Since the end of February, gasoline prices are up 12 percent even though the price of oil is fairly steady. If you're wondering what's driving gas prices upward, look no further than the federal ethanol mandate. When regulators decreed ethanol usage mandates in 2007, they assumed gasoline consumption would continue to increase. They further assumed that the amount of ethanol forced onto the market wouldn't overwhelm the system. But one recession and millions more fuel-efficient cars later, gasoline usage has actually decreased over the last several years.
Due to this declining market, refiners are encountering what's known as a "blend wall," wherein the total gallons of ethanol needed to satisfy the federal mandate is more than the mandated 10 percent blend. To get around this problem, the EPA tried to "persuade" refiners to increase the share of ethanol in each gallon of gasoline to 15 percent -- E15 gasoline -- but consumers (not to mention manufacturers) are reluctant to assume the risk of engine damage from E15.

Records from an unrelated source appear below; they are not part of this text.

Computed values

[DFT-HSE06] rhombohedral double perovskite Ba₂BiTaO₆, substitutional vanadium on the Bi site, sublattice concentration 1/4: calculated gap between filled and empty levels = 2.126 eV, net spin moment of the cell = 2 μB, largest spin moment on one atom = 1.735 μB
[DFT-HSE06] In₃AlSb₄(100) (No. 12), 14.0 Å thick: calculated band gap = 0.00 eV
[r2SCAN+rVV10] rock salt lead sulfide, substitutional Ir on the Pb site (Ir(Pb)), 25% Ir doping: lattice constant a = 5.821 Å, mean distance from the doped site to its 6 nearest neighbours = 2.780 Å, change in volume per atom = -10.31 %
[DFT-r2SCAN] Co₂PtNi (No. 123): lattice constant a = 3.594 Å, lattice constant c = 3.729 Å
[r2SCAN+rVV10] PdNb2S2Se4 (C2/m): density of states within about 0.4 eV of the Fermi level = 0.172 states/eV per atom
[DFT-HSE06] SrRh₂Sn₂(100) (No. 129), 4.5 Å thick (remark: doubtful: it includes the strain energy of another functional's geometry): surface energy = 0.97 J/m²
[r2SCAN+SOC] CaNiGa4 (Pmma): density of states within about 0.4 eV of the Fermi level = 0.288 states/eV per atom
[DFT-r2SCAN] NaRhSe₂(112̄0) (No. 166), 7.6 Å thick: electron affinity = 4.14 eV
[r2SCAN+rVV10] Fe₂TlSnO₆ (No. 146), substitutional Co on the Fe site (Co(Fe)) (site 2 of 2), sublattice concentration 1/8 (remark: doubtful: it includes the strain energy of another functional's geometry): substitution energy = 0.49 eV
[DFT (LDA)] Zn₃SSe₂ (No. 9), substitutional I on the S site (I(S)), sublattice concentration 1/6 (remark: doubtful: it includes the strain energy of another functional's geometry): substitution energy = 2.36 eV
[DFT-r2SCAN] ZrIrAl₂ (No. 63): density of states within about 0.4 eV of the Fermi level = 0.473 states/eV per atom
[DFT-r2SCAN] Ti₃S (No. 63), substitutional Cl on the S site (Cl(S)), sublattice concentration 1/6: lattice constant a = 3.338 Å, lattice constant b = 9.338 Å, lattice constant c = 7.715 Å, mean distance from the doped site to its 9 nearest neighbours = 2.565 Å, change in volume per atom = 0.182 %
[r2SCAN+rVV10] Sc₂FePt (No. 123): formation energy = -0.64 eV per atom
[DFT-r2SCAN] ScRu2As2 (Fmmm): density of states within about 0.4 eV of the Fermi level = 0.411 states/eV per atom
[SevenNet-l3i5 (machine-learned potential)] Ta₅Cu(110) (No. 12), 12.8 Å thick: surface energy = 2.33 J/m²
[HISS] L11 PtCu (No. 166), substitutional Ge on the Pt site (Ge(Pt)), sublattice concentration 1/16: density of states within about 0.4 eV of the Fermi level = 0.335 states/eV per atom
[HISS] SrRhAs(001) (No. 198), 9.7 Å thick: density of states within about 0.2 eV of the Fermi level = 0.243 states/eV per atom
[DFT-PBEsol] Au₄SnGeSb₂ (No. 74): formation energy = -0.04 eV per atom
[DFT-r2SCAN] NbMo₂Se₆, isolated sheet: ionization potential = 5.62 eV
[N12] ZnAlAsS(112̄0) (No. 160), 7.8 Å thick: electron affinity = 3.31 eV
[DFT-HSE06] Nb₅W (No. 65): density of states within about 0.4 eV of the Fermi level = 1.029 states/eV per atom
[DFT-r2SCAN] Pd₂Au₅Ag (No. 55), substitutional Cu on the Ag site (Cu(Ag)), sublattice concentration 1/4: density of states within about 0.4 eV of the Fermi level = 0.321 states/eV per atom
[r2SCAN+SOC] Ta₃Nb₅P₈ (No. 8), neutral vacant P site (Va(P)) (site 4 of 8), 32-site supercell, all Δμ = 0 relative to the elemental phases (remark: doubtful: it includes the strain energy of another functional's geometry): formation energy = 4.44 eV
[DFT-PBEsol] MgAu₂ZnAl(112̄0) (No. 156), 4.4 Å thick: density of states within about 0.2 eV of the Fermi level = 0.439 states/eV per atom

Q: What does PBE give for an isolated sheet of GeCrTe3 (in-plane strain: +3.6%, biaxial)?
A: The electron affinity (EA) is 4.6 eV.

Task: estimate the HSE06 result for an isolated sheet of PbO.
Answer: electron affinity (EA) 1.7 eV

In a version of cap-and-trade, refiners not meeting their ethanol quota are then forced to purchase renewable identification number credits, or RINs, from companies that used more ethanol than their requirements dictate. The cost of RINs has surged since the beginning of the year, however, and that price is passed along at the pump. Other retailers skirt the mandate by exporting gasoline, since exports are exempt -- but that leads to both a supply shortage here and increased prices. So the EPA is indeed cutting the consumption of oil, but not in a way that maintains our economic viability -- which is just fine to the Obama administration.